---------- Excerpted passage
[FOM] S4 + ZFC

Allen Hazen allenph at unimelb.edu.au
Fri Aug 24 03:41:05 EDT 2007

Mike Carroll asks about the history of combining 
set theory with S4 modal logic.  There is a bit 
of a history.

S4 has often been proposed as the logic of 
(idealized: not what we REALLY know, but what we 
could IN PRINCIPLE figure out) knowledge: 
interpret the square as meaning "It is known 
that" or "person x knows that."  This idea dates 
at least from Hintikka's "Knowledge and Belief"
--------------------
Use the post on S4 and set theory to answer these questions.
(a) Whose question about combining set theory with S4 modal logic does the post take up?
(b) What two readings of the square does it give?
(c) Which work does it name in saying how far back, at least, this idea dates?
---------- Records shown
AlB2-type vanadium diboride(10-11) slab; r2SCAN+rVV10; WF 4.8 eV; vs observed: VB2 (P6/mmm): work function 3.95 eV (thermionic constant term, thermionic emission)
SrIr2Si2 in I4/mmm, (001) surface; r2SCAN+rVV10; WF 1.8 eV
ThCr2Si2-type SrCo2Si2 in I4/mmm, (001) surface, no spin; r2SCAN+rVV10; WF 2.0 eV
ZrCu2Zn(110) slab in Fm-3m, #225; r2SCAN+rVV10; WF 4.1 eV
ZrIn3(110) slab in I4/mmm, #139; r2SCAN+rVV10; WF 4.0 eV
Sc2Au2Sn(210) slab in P4/mbm, #127; r2SCAN meta-GGA; WF 4.3 eV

HoMgIn in P-62m by DFT-r2SCAN -> optical reflectivity R at 450 nm 56 %, optical reflectivity R at 550 nm 60 %, optical reflectivity R at 633 nm 62 %, optical reflectivity R at 650 nm 62 %
Sr2Au2Al in Fdd2 by DFT-r2SCAN -> optical reflectivity R at 450 nm 65 %, optical reflectivity R at 550 nm 65 %, optical reflectivity R at 633 nm 67 %, optical reflectivity R at 650 nm 67 %
orthorhombic Ca2GaNi2 in No. 71 by DFT-r2SCAN -> optical reflectivity R at 450 nm 46 %, optical reflectivity R at 550 nm 57 %, optical reflectivity R at 633 nm 56 %, optical reflectivity R at 650 nm 56 %
orthorhombic Hf3InZr2 in No. 65 by DFT-r2SCAN -> optical reflectivity R at 450 nm 53 %, optical reflectivity R at 550 nm 53 %, optical reflectivity R at 633 nm 57 %, optical reflectivity R at 650 nm 59 %
LaMg2Ni3 in P6/mmm by DFT-r2SCAN -> optical reflectivity R at 450 nm 49 %, optical reflectivity R at 550 nm 50 %, optical reflectivity R at 633 nm 50 %, optical reflectivity R at 650 nm 49 %
orthorhombic NiY2Zn in No. 38 by DFT-r2SCAN -> optical reflectivity R at 450 nm 55 %, optical reflectivity R at 550 nm 56 %, optical reflectivity R at 633 nm 56 %, optical reflectivity R at 650 nm 57 %
orthorhombic AlCuNb in No. 38 by DFT-r2SCAN -> optical reflectivity R at 450 nm 49 %, optical reflectivity R at 550 nm 56 %, optical reflectivity R at 633 nm 58 %, optical reflectivity R at 650 nm 59 %
orthorhombic BBr2C2La3 in No. 62 by DFT-r2SCAN -> optical reflectivity R at 450 nm 20 %, optical reflectivity R at 550 nm 21 %, optical reflectivity R at 633 nm 19 %, optical reflectivity R at 650 nm 22 %
tetragonal AlFe5Ga2 in No. 139 by DFT-r2SCAN -> optical reflectivity R at 450 nm 51 %, optical reflectivity R at 550 nm 49 %, optical reflectivity R at 633 nm 47 %, optical reflectivity R at 650 nm 48 %
orthorhombic Ir2SbSn in No. 26 by DFT-r2SCAN -> optical reflectivity R at 450 nm 45 %, optical reflectivity R at 550 nm 50 %, optical reflectivity R at 633 nm 52 %, optical reflectivity R at 650 nm 53 %
trigonal BaCaIn2Mg2 in No. 164 by DFT-r2SCAN -> optical reflectivity R at 450 nm 51 %, optical reflectivity R at 550 nm 47 %, optical reflectivity R at 633 nm 54 %, optical reflectivity R at 650 nm 54 %
tetragonal CuLa2P4Pd3 in No. 115 by DFT-r2SCAN -> optical reflectivity R at 450 nm 44 %, optical reflectivity R at 550 nm 43 %, optical reflectivity R at 633 nm 38 %, optical reflectivity R at 650 nm 37 %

With r2SCAN+SOC, we obtain for Fr2WOCl5 (I4mm, No. 107) (at 4 GPa) a density of states within about 0.2 eV of the Fermi energy of 0.419 states/eV per atom.
With DFT-HSE06, we obtain for Nb2AlSiGe (Imm2, No. 44) (remark: without LO-TO splitting) a maximum zone-center phonon frequency (no LO-TO splitting) of 432 cm⁻¹.
Calculations on Sr2GeO4 (I4/mmm, No. 139) ((001)-plane biaxial strain: +1%) with DFT-PBEsol yield a strain-induced change in total energy of 1.596 meV atom⁻¹ and a direction-averaged in-plane stress σ_ip (positive for tension) of 2.178 GPa.
Calculations on ZnZrPbO5 (P-1, No. 2) with SevenNet-0 (machine-learned potential) yield a bulk modulus of 128 GPa.
With r2SCAN+D3(BJ), we obtain for CdZn2S3 (P31m, No. 157) a computed VBM–CBM gap of 2.23 eV.
With MS2, we obtain for NbIrLi (P-62m, No. 189) (remark: doubtful) a density of states within about 0.2 eV of the Fermi energy of 0.768 states/eV per atom.
Calculations on Cs2CdCl3I (I4mm, No. 107) with DFT-PBEsol yield an atomic volume of 35.7 A^3/atom.
Calculations on Sb2S2Se (R-3m, No. 166) (-2.25% biaxial strain parallel to (0001), zero out-of-plane strain) with HSE06+D3 yield a computed minimum direct band gap of 0.924 eV and a direction-averaged in-plane stress σ_ip (positive for tension) of -3.049 GPa. In experiments on Sb2S2Se (alloy, Pnma), the band gap is 1.42 eV (film, optical transmission).
Calculations on Sr3OSe2 (P-3m1, No. 164) with SevenNet-l3i5 (machine-learned potential) yield an atomic volume of 26.2 A^3/atom.
With DFT-PBEsol, we obtain for L12 TaRh3 (Pm-3m, No. 221) (ε_[001] = +2.4%, uniaxial) (remark: without LO-TO splitting) a maximum zone-center phonon frequency (no LO-TO splitting) of 226 cm⁻¹.
With rVV10, we obtain for CdGeI4 (P2/m) an atomic volume of 36.7 A^3/atom.
Calculations on SrIrCuZn (R3m) with PBEsol+SOC yield a density of states within about 0.2 eV of the Fermi energy of 0.446 states/eV per atom and a ⟨v_F⟩ of 4.467 10⁵ m/s.
With DFT (LDA), we obtain for Hf3MoZr2C2N4 (Amm2, No. 38) a computed VBM–CBM gap of 0.00 eV.
With DFT-HSE06, we obtain for Pd5SnSi (P4/mmm, No. 123) an atomic volume of 15.6 A^3/atom.
With r2SCAN+rVV10, we obtain for Y2O2IBr (C2/m, No. 12) a hole eff. mass (directional harmonic avg.) of 0.793 m₀ and an enthalpy of mixing ΔH_mix from the R-3m end members YOBr and YOI of -3.115 meV atom⁻¹.
With PBE0, we obtain for Sc3In2Al2N7 (R-3m, No. 166) ((0001)-plane biaxial strain: +2%) an atomic volume of 11.1 A^3/atom.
Simulation summary

Formula; Symmetry; Case; Method; Remark; Net spin moment of the cell [μB]; Largest spin moment on one atom [μB]
LiCl; Immm; Cd substituting for Li, under +1.5% of biaxial strain in the (110) plane, 1 in 27; r²SCAN+rVV10; -; 1; 0.333
GeSi3; P3m1; magnesium substituting for silicon (site 5 of 9), sublattice concentration 1/27; r²SCAN; doubtful: the moment doesn't fit the electron count, so bands are partly filled on this k-mesh; 0.875; 0.059
NaBiSeTe; R3m; neutral bismuth on the tellurium site, supercell of 28 atoms; PBE; -; 0.998; 0.196
CrTiN2; R-3m; tantalum substituting for titanium, sublattice concentration 1/7; HSEsol; doubtful; 13.19; 2.653
MgZn2S3; R3m; indium substituting for zinc (site 3 of 4), sublattice concentration 1/16; PBEsol; doubtful: the moment doesn't fit the electron count, so bands are partly filled on this k-mesh; 0.708; 0.213
Mg2HfSiO6; R3; gallium substituting for hafnium, sublattice concentration 1/4; r²SCAN+D3(BJ); -; 1; 0.095
Li2Se; Immm; zinc substituting for lithium, 6.25% Zn doping, +0.5% biaxial strain in the (110) plane; r²SCAN+D3(BJ); doubtful; 0.188; 0.044
Ga3Al3PSb5; P3m1; neutral aluminum vacancy (site 1 of 3), supercell of 36 atoms; r²SCAN; doubtful: the moment doesn't fit the electron count, so bands are partly filled on this k-mesh; 1.252; 0.113
YSc4N5; C2/m; neutral scandium vacancy (site 2 of 2), supercell of 30 atoms; BLYP; doubtful: the moment doesn't fit the electron count, so bands are partly filled on this k-mesh; 1.518; 0.320
antifluorite Na2Te; -; neutral sodium vacancy, supercell of 24 atoms; r²SCAN; -; 1; 0.117
HfSnSi2O8; Cmm2; N substituting for O (site 4 of 4), 1 in 16; PBE; -; 1; 0.550
hexagonal La2O3; P-3m1; phosphorus substituting for oxygen (4-fold site), with 16.7% phosphorus; PBEsol; doubtful: the moment doesn't fit the electron count, so bands are partly filled on this k-mesh; 0.740; 0.462
LiCuIn2Se4; I-4; Ti substituting for In (site 1 of 2), 25% Ti; PBE; -; 0.959; 0.664
RuAsP; Pmn21; Re substituting for Ru, 1 in 8; PBE; doubtful: the moment doesn't fit the electron count, so bands are partly filled on this k-mesh; 0.637; 0.346
WSeTe; P-6m2; neutral native selenium interstitial, supercell of 24 atoms; rev-vdW-DF2; doubtful; 0.434; 0.118
Ni2SiO4 spinel; -; bismuth substituting for nickel, sublattice concentration 1/8; vdW-DF-C09; -; 13; 1.555
MgCdTe2; P3m1; Sb substituting for Te (next to 3 Cd and 1 Mg), 1 in 18; LDA; doubtful; 0.441; 0.072
SnGe3Si2N8; Pm; neutral N vacancy (site 8 of 8), 28-atom cell; PBEsol; doubtful; 0.281; 0.014
Mg3Zn5O8; P3m1; silver substituting for zinc (site 5 of 5), sublattice concentration 1/15; PBEsol; doubtful; 0.358; 0.104
Cu2FeSnS4; Fmm2; gallium substituting for tin, sublattice concentration 1/4; r²SCAN; doubtful; 0.177; 3.212
La3CuGeSe7; P63; neutral germanium on the selenium site (site 2 of 3), supercell of 24 atoms; PBE; doubtful: the moment doesn't fit the electron count, so bands are partly filled on this k-mesh; 1.331; 0.301
RuAl2; I4/mmm; Au substituting for Ru, 1 in 9; WC; doubtful: the moment doesn't fit the electron count, so bands are partly filled on this k-mesh; 0.567; 0.093
GaAlP2; R3m; neutral gallium vacancy, supercell of 28 atoms; PBE; doubtful: the moment doesn't fit the electron count, so bands are partly filled on this k-mesh; 1.222; 0.167
rhombohedral BiAlO3; R3c; zinc substituting for aluminum, sublattice concentration 1/8; PBE; -; 0.975; 0.091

## tetragonal SrAgGa6(100) surface (P4/mmm), terminated by 4 Ga over SrAgGa2
DFT (r2SCAN) results
electron work function: 4.59 eV

## orthorhombic TlAgTe(101) surface (Pnma), terminated by Tl over Tl and Te
r²SCAN+rVV10 results
surface energy: 0.42 J m-2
--------------------
_Task output_:
(a) Mike Carroll's
(b) "It is known that" or "person x knows that"
(c) Hintikka's "Knowledge and Belief"